3. Strategic Priorities of the Company

It is possible to find two companies with similar products, customer segments & problem areas to have huge differences in the way a product manager’s role is defined. There can be huge differences in the product team size, control over engineering bandwidth, autonomy and success metrics.

This is because the companies might have opted to choose two different strategic priorities: sales-first vs product-first.

The sales driven company would put meeting revenue targets foremost while the product driven company puts more importance on product excellence.
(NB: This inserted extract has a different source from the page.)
Simulation summary

An In atom (neighbours O at 2.13, 2.16, 2.17, 2.23, 2.26 and 2.36 Å; nearest metal Zn at 3.14 Å; 3.94 Å from the defect) at an O vacancy (charge +1; the missing O was bonded to 2 Ga and 1 Zn; nearest metals Ga at 1.7 Å, Ga at 1.8 Å, Zn at 2.0 Å, In at 3.7 Å and Zn at 3.8 Å) in amorphous form of InGaZnO₄ was studied in LAK on r²SCAN geometries (remark: not checked against measurements; a learned potential made the glass; the isotropic part lacks core polarization; this form is never the stable one in HSE06), where its Fermi contact term for ¹¹⁵In equals 242 MHz, its ¹¹⁵In hyperfine interaction along the principal axis of weakest coupling equals 233 MHz, its ¹¹⁵In HFCC (intermediate-magnitude principal component) equals 234 MHz and its ¹¹⁵In hyperfine coupling tensor principal component (largest in magnitude) equals 260 MHz.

If you are interested to read more about the revenue-led vs a product-led strategy, I would recommend the following article: Product-Led vs. Revenue-Driven

4. Position on the Product Life-cycle Curve

Irrespective of the size and core business of the the company, a product manager’s priorities and goals are heavily influenced by the current stage of the product on the product life-cycle curve.

Image of the Product Life Cycle

Introduction: The goal at this stage is to achieve the product-market fit as quickly and as cheaply as possible. Developing a good understanding of the industry and preferably some prior experience of working with the potential customer segment would be an excellent starting point as a product manager at this stage.
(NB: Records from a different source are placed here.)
We ran TM on Rh12NbHf3 (Im-3m, No. 229) (remark: doubtful: it includes the strain energy of another functional's geometry) and found that its alloy formation enthalpy from the Pm-3m parent compounds NbRh3 and HfRh3 is -7.242 meV atom⁻¹.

{"formula": "BN", "sg": "F-43m", "case": "In on B's site, neutral", "xc": "HSE06 hybrid DFT", "remark": "from a small supercell, whose images affect the defect strongly", "In-N bond length (4 nearest N atoms) [Å]": 1.90, "In–N bond-stretching force constant (4 nearest N neighbours) [eV/Å²]": 27.9}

DFT-LDA predicts that SnIn₂I₄ (C2/m, No. 12) (at a pressure of 0.5 GPa) has a cell volume per atom of 35 A^3/atom.
HSE06 hybrid DFT gives Al₃NiTa₂ (R3̄m, No. 166) a lowest q = 0 optical phonon frequency ν_opt (minus sign if imaginary) of 122.2 cm⁻¹.
DFT (PBEsol) gives Heusler MnCo2Ti (Fm-3m) a magnetization M of 1.2 Bohr magnetons per atom.
rVV10 predicts that Pt₄S₂Se₅Te (P3m1, No. 156) (remark: without LO-TO splitting) has an ω_max(Γ) of 283 cm⁻¹.
vdW-DF-cx gives AlB₂N₃ (Cm, No. 8) (ε_[100] = -3%, uniaxial) a cell volume per atom of 8 A^3/atom.
r2SCAN meta-GGA predicts that Au2AgPd3In2 (C222) has a Debye characteristic temperature from elastic data of 199.7 K.
r2SCAN meta-GGA predicts that Sn₂CaSb (P4/mmm, No. 123) ((001) plane strained biaxially by -4.5%) has a lowest q = 0 optical phonon frequency ν_opt (minus sign if imaginary) of 40.82 cm⁻¹.
GW (G0W0@HSE06) predicts that thallium(I) orthovanadate (Tl₃VO₄) (Imm2, No. 44) (ε_[100] = +0.75%, uniaxial) (remark: doubtful: the step to a band edge, which was taken from another method's bands, may not hold here) has a computed band gap E_g of 3.8 eV.
r2SCAN meta-GGA predicts that wolframite-type scandium niobate (P2/c, No. 13) (ε_[001] = -1%, uniaxial) has a cell parameter a of 4.844 Å, a b of 5.696 Å, a cell length c of 5.042 Å, a ρ_calc of 4.820 g/cm³, a mean nearest-neighbour distance of 1.940 Å and a min. O–1NN distance of 1.881 Å.
PET-OMat-S (machine-learned potential) gives Zn5SSe4 (R3m) an enthalpy of formation of -0.7 eV per atom.
DFT-LDA gives Sn₂Ca₂SbP (P4mm, No. 99) (remark: doubtful: it includes the strain energy of another functional's geometry) an enthalpy of formation of -0.7 eV per atom.
MVS gives SrAl2S2Se2 (Cccm) a conduction-band effective mass of 0.74 m₀.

Growth: If you see the words ‘growth hacker’ on the job description, then it is a strong indicator that the product is at the growth stage. It’s expected to see many new competitors trying to replicate your success. Here the focus would be to stay ahead of the competition while meeting the demands of the current customers.
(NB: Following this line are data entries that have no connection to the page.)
{"compound": "Y6NbO12", "space_group": "No. 148", "method": "r²SCAN", "D_calc [g/cc]": 5.29, "decomposition energy ΔEd (compound minus competing phases) [meV per atom]": 30, "E_coh per atom [eV/atom]": 7.05, "electronic DOS g(EF) [per eV per atom]": 0.45}
{"compound": "CsTa9GaTe4", "space_group": "No. 123", "method": "r²SCAN", "D_calc [g/cc]": 10.71, "decomposition energy ΔEd (compound minus competing phases) [meV per atom]": 156, "E_coh per atom [eV/atom]": 5.86, "electronic DOS g(EF) [per eV per atom]": 0.58}
{"compound": "U3Hf6P10", "space_group": "P1", "method": "r²SCAN", "D_calc [g/cc]": 9.07, "E_coh per atom [eV/atom]": 5.98, "electronic DOS g(EF) [per eV per atom]": 0.408}
{"compound": "Mg6Ni16Si7", "space_group": "No. 225", "method": "r²SCAN", "D_calc [g/cc]": 6.05, "decomposition energy ΔEd (compound minus competing phases) [meV per atom]": -59, "E_coh per atom [eV/atom]": 4.58, "electronic DOS g(EF) [per eV per atom]": 0.58}
{"compound": "CuGaAlO3(OH)", "space_group": "No. 31", "method": "r2SCAN+D4", "D_calc [g/cc]": 5.04, "decomposition energy ΔEd (compound minus competing phases) [meV per atom]": 23}
{"compound": "pyrite-type PbO2", "space_group": "No. 205", "observed": "PbO2 (P42/mnm): density = 9.3 g/cm³, cohesive energy = 3.34 eV per atom (heats of formation)", "method": "r²SCAN", "D_calc [g/cc]": 10.28, "decomposition energy ΔEd (compound minus competing phases) [meV per atom]": 35, "E_coh per atom [eV/atom]": 3.76, "electronic DOS g(EF) [per eV per atom]": 0.04}
{"compound": "Hf6OsTe2", "space_group": "No. 189", "method": "r²SCAN", "D_calc [g/cc]": 13.34, "decomposition energy ΔEd (compound minus competing phases) [meV per atom]": 64, "E_coh per atom [eV/atom]": 6.14, "electronic DOS g(EF) [per eV per atom]": 0.50}
{"compound": "CaMgSnS4", "space_group": "Pmc21", "method": "r2SCAN+rVV10", "D_calc [g/cc]": 3.61, "decomposition energy ΔEd (compound minus competing phases) [meV per atom]": 28, "E_coh per atom [eV/atom]": 4.20}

Maturity: Focus is on maintaining the market share, keeping the customer churn in check while being on the look-out for any changing market or customer demands.

Decline: Personally, I think it is one of the most challenging role to pick up as a product manager. You need to be able to come up with the best possible outcome while managing the stakeholder expectations. You need to work out what needs to be phased out, come up with next investment options and identify any potential pivots.

5. External vs Internal Product

Within each company, there are going to be products which are exposed to paying customers and products which are build for internal users. For instance, a company might develop a demo platform to help their sales teams deliver impact-full customer demonstrations.

There are both advantages & challenges of working on an internal product. The primary advantage is that the users are much more accessible and you can directly see the impact of your product around you. On the flip side, your product’s success is not necessarily linked to only the KPIs as internal politics might also play a role.

If you would like to read more about internal product management, you can read it here: Internal Product Management: the Good, the Bad and the Ugly

Conclusion

If after reading this, you are even more confused about how to make sense of various product management roles, it’s absolutely fine. The purpose of this article was to equip you with the dimensions that’ll help you better understand and communicate while charting out your product management career. All the best for your PM career journey!